National Emergency in India

On June 25, 2024, India marked fifty years since the National Emergency (1975-1977), a period characterized by the suspension of civil liberties, restricted press freedom, widespread arrests, and postponed elections.

The Aftermath of the National Emergency in India (1975)

Political Transformation

  • The 1977 elections saw four major opposition parties merge into the Janata Party, forming a united front against Congress and leading to India’s first non-Congress government.

44th Constitutional Amendment Act, 1978

  • Reversed many constitutional changes enacted by the 42nd Amendment Act, 1976.
  • Restricted the President’s power to proclaim a National Emergency under Article 352, requiring written advice from the Cabinet and parliamentary approval within a month.
  • Limited the duration of an emergency to 6 months unless approved by a special majority in Parliament.
  • Restored judicial review of emergency proclamations.
  • Limited grounds for an emergency to armed rebellion, war, and external aggression.
  • Limited the period of the President’s Rule (Article 356) in states to one year, extendable by six months with parliamentary approval.

The Shah Commission Report

  • Established by the Janata government to investigate the emergency’s imposition and its effects.
  • The report was highly critical, finding the decision to be unilateral and resulting in a violation of civil liberties during the emergency period.

During National Emergency

  • Parliament can extend the Lok Sabha’s term by one year at a time.
  • The central government gains power to legislate on state subjects.
  • The President can modify constitutional provisions on financial resource allocation between the centre and states with parliamentary approval.

President’s Rule

  • President’s Rule, also known as State Emergency, is a provision under Article 356 of the Constitution.
  • Allows the central government to take direct control of a state when the state government is unable to function according to constitutional provisions (upon receiving a report from the Governor of the state).
  • The President can assume all or any of the functions of the state government.

Important Provisions

  • President’s Rule can be imposed for six months initially and can be extended for a maximum of three years with parliamentary approval every six months.
  • Both Houses of Parliament must approve the imposition of the President’s Rule within two months.
  • The President can revoke the proclamation at any time.

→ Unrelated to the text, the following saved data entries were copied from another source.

First-principles data

GdBi2O4I in No. 123, at T = 600 K
functional: r2SCAN
frequency at which the normalised accumulated lattice thermal conductivity reaches 50%: 58 cm⁻¹
frequency at which the normalised accumulated lattice thermal conductivity reaches 90%: 291 cm⁻¹

Cu3TaTeSe3 in R3m, at 600 K
functional: r2SCAN
frequency at which the normalised accumulated lattice thermal conductivity reaches 50%: 30 cm⁻¹
frequency at which the normalised accumulated lattice thermal conductivity reaches 90%: 56 cm⁻¹

tetragonal Lu2Ge2O7, at T = 600 K
functional: r2SCAN
frequency at which the normalised accumulated lattice thermal conductivity reaches 50%: 54 cm⁻¹
frequency at which the normalised accumulated lattice thermal conductivity reaches 90%: 102 cm⁻¹

Nd2O2(O2) in C2/m, at 300 K
functional: r2SCAN
frequency at which the normalised accumulated lattice thermal conductivity reaches 50%: 71 cm⁻¹
frequency at which the normalised accumulated lattice thermal conductivity reaches 90%: 164 cm⁻¹

NbO(AsO4) in No. 85, at T = 600 K
functional: r2SCAN
frequency at which the normalised accumulated lattice thermal conductivity reaches 50%: 73 cm⁻¹
frequency at which the normalised accumulated lattice thermal conductivity reaches 90%: 279 cm⁻¹

Mg2SnO4 in No. 55, at T = 300 K
functional: r2SCAN
frequency at which the normalised accumulated lattice thermal conductivity reaches 50%: 93 cm⁻¹
frequency at which the normalised accumulated lattice thermal conductivity reaches 90%: 285 cm⁻¹

SrFeTeO6 in C2, at 300 K
functional: r²SCAN+U
frequency at which the normalised accumulated lattice thermal conductivity reaches 50%: 69 cm⁻¹
frequency at which the normalised accumulated lattice thermal conductivity reaches 90%: 230 cm⁻¹

Zr3Pd3Sb4 in No. 220, at T = 600 K
functional: r2SCAN
frequency at which the normalised accumulated lattice thermal conductivity reaches 50%: 36 cm⁻¹
frequency at which the normalised accumulated lattice thermal conductivity reaches 90%: 117 cm⁻¹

If the Lok Sabha rejects the continuation of the President’s Rule, it must be revoked.
  • The state assembly is suspended or dissolved during the President’s Rule.

Judicial Interventions and Commission Recommendations

  • S.R. Bommai Case (1994): The Supreme Court ruled that the imposition of President’s Rule is subject to judicial review and recommended a floor test for the government’s majority.
  • 88th Amendment (2003): Inserted a new clause (4) in Article 361, giving immunity to the Governor for the exercise of powers under Article 356.
  • Sarkaria Commission (1988): Recommended using the President’s Rule sparingly and issuing a warning before imposition.
  • Punchhi Commission (2010): Recommended a time-bound response from the President and non-dissolution of the state assembly before parliamentary approval.
  • Article 365 provides additional grounds for the President to invoke Article 356. If a state government fails to comply with or implement directions given by the central government under constitutional provisions, it can lead to the imposition of the President’s Rule.